My most astute local tutor turned out to be Allan Ottsen, a Copenhagen banker and archetypal Dane—generous, civilized, fair-minded, good-looking—whom I met on my second day in the country.
"There really are no extremes in Denmark," Ottsen said as he drove me, my wife, and our teenage daughters to dinner at his home, 45 minutes north of Copenhagen. For instance, even under the current right-leaning government, the tax Ottsen paid on the Audi sedan in which we were riding was $100,000, almost twice the cost of the car. He smiled at our astonishment, but he didn't seem rueful or bitter. The intention of a nearly 200 percent tax on such luxuries, he said, is not so much Socialistic in a strict economic sense, but cultural—to discourage conspicuous displays of personal wealth. Even the fringe political parties in Denmark, he said, are rather moderate, and the Danish press is mild and anti-sensational. It is a capitalist country, certainly, but has not yet succumbed to American-style hypercapitalism—most of the big chain stores and supermarkets closed at five on Saturday and all day Sunday.
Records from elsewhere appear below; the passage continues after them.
Simulation summary

Sr3BSbO3 in P6_3/mmc; PBEsol; static dielectric constant: 12.1
RbK3Zn2As2H2 in Pm, -1.2% uniaxial strain along [001]; PBEsol; static dielectric constant: 10.3
CaAgSbO4 in I-4; r²SCAN; static dielectric constant: 8.0
K3AgBr3I in Cm; r²SCAN; static dielectric constant: 5.8
Ba4Li3AgAs4 in Imm2; r²SCAN (remark: doubtful); static dielectric constant: 22.0
Ti2Ge5C7 in R3m, +2.4% biaxial strain in the (0001) plane, other dimensions held; r²SCAN; static dielectric constant: 15.5
Sn2GeSiO8 in Cmmm; PBEsol; static dielectric constant: 13.3
CsKAuP in P2_1/m; PBEsol (remark: doubtful); static dielectric constant: 13.9
InGa6P7 in R3m, at 6 GPa; PBEsol (remark: doubtful); static dielectric constant: 12.2
Mg4ZnCdS6 in C2/m, at 5 GPa; PBEsol; static dielectric constant: 17.8
SiO2 in C222_1; r²SCAN; static dielectric constant: 3.8 [observed: SiO2 (amorphous, fused quartz): static permittivity = 3.78 (at 1 kHz)]
BaTiO3 in R-3, on the lattice of BaZrO3; PBEsol; static dielectric constant: 31.4 [observed: unstrained BaTiO3 (perovskite): static permittivity = 1700 (ceramic, 298 K, at 2200 Hz)]
SrGaAlTeSe3 in Aem2; r²SCAN; static dielectric constant: 10.3
RaPbSeO6 in P312, on the lattice of RaPbTeO6; r²SCAN; static dielectric constant: 14.5
Zn5S3Te2 in Imm2; PBEsol (remark: doubtful); static dielectric constant: 10.6
Sr2GeO4 in Ama2; r²SCAN; static dielectric constant: 12.7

"It's the Jantelov," Ottsen said, pronouncing the J as we would a Y, "our Danish don't-excel tradition."
I made a note. Jantelov, or Jante's Law, I learned later, is the life imitating art imitating life invention of another Danish-born fiction writer. Aksel Sandemose's satirical 1933 novel En flyktning krysser sitt spor (A Refugee Crosses His Tracks) nailed the essential spirit of a country prone to extremism only in its deep insistence on restraint, understatement, and homogeneity. His fictional Danish town of Jante required that no citizen consider himself special—not smarter, better, wiser, more interesting, knowledgeable, or important than anyone else.
Ottsen was driving us the long, scenic route up the coast to exurban Fredensborg, by way of what locals call the Gold Coast. But these sea-view neighborhoods of the wealthiest Danes look distinctly upper-middle-class rather than rich—absolutely modest by the standards of Greenwich, Connecticut; or Malibu. If there are houses there larger than 10,000 square feet, I didn't see them. Ottsen paid $160,000 for his car, wears a conservative suit and tie, and runs a bank, and his house and large yard abut the grounds of Queen Margrethe's summer palace—yet he baked us bread and cooked us dinner using eggs from chickens that he and his wife, Else Marie, raise and herbs and vegetables they grow. No airs, no ostentation: Jantelov.
Growing up in Nebraska, I realized, I had lived under the same law without knowing its name. The Scandinavian immigrants who populated the eastern Great Plains transplanted their social progressivism to a few districts (as in Minnesota), but everywhere, from Grand Rapids to Fargo to Omaha and beyond, their native suspicion of individual idiosyncrasy and specialness was baked into the Midwestern personality. It's why I left Nebraska as soon as I could, why I live in the wildly anti-Jantelovian city of New York, and why I love the interestingly extreme. But it's also why I was a halfhearted hippie as a teenager, have been disinclined to live very large as an adult, and why my politics, when all is said and done, seldom diverge too far from the sensible center.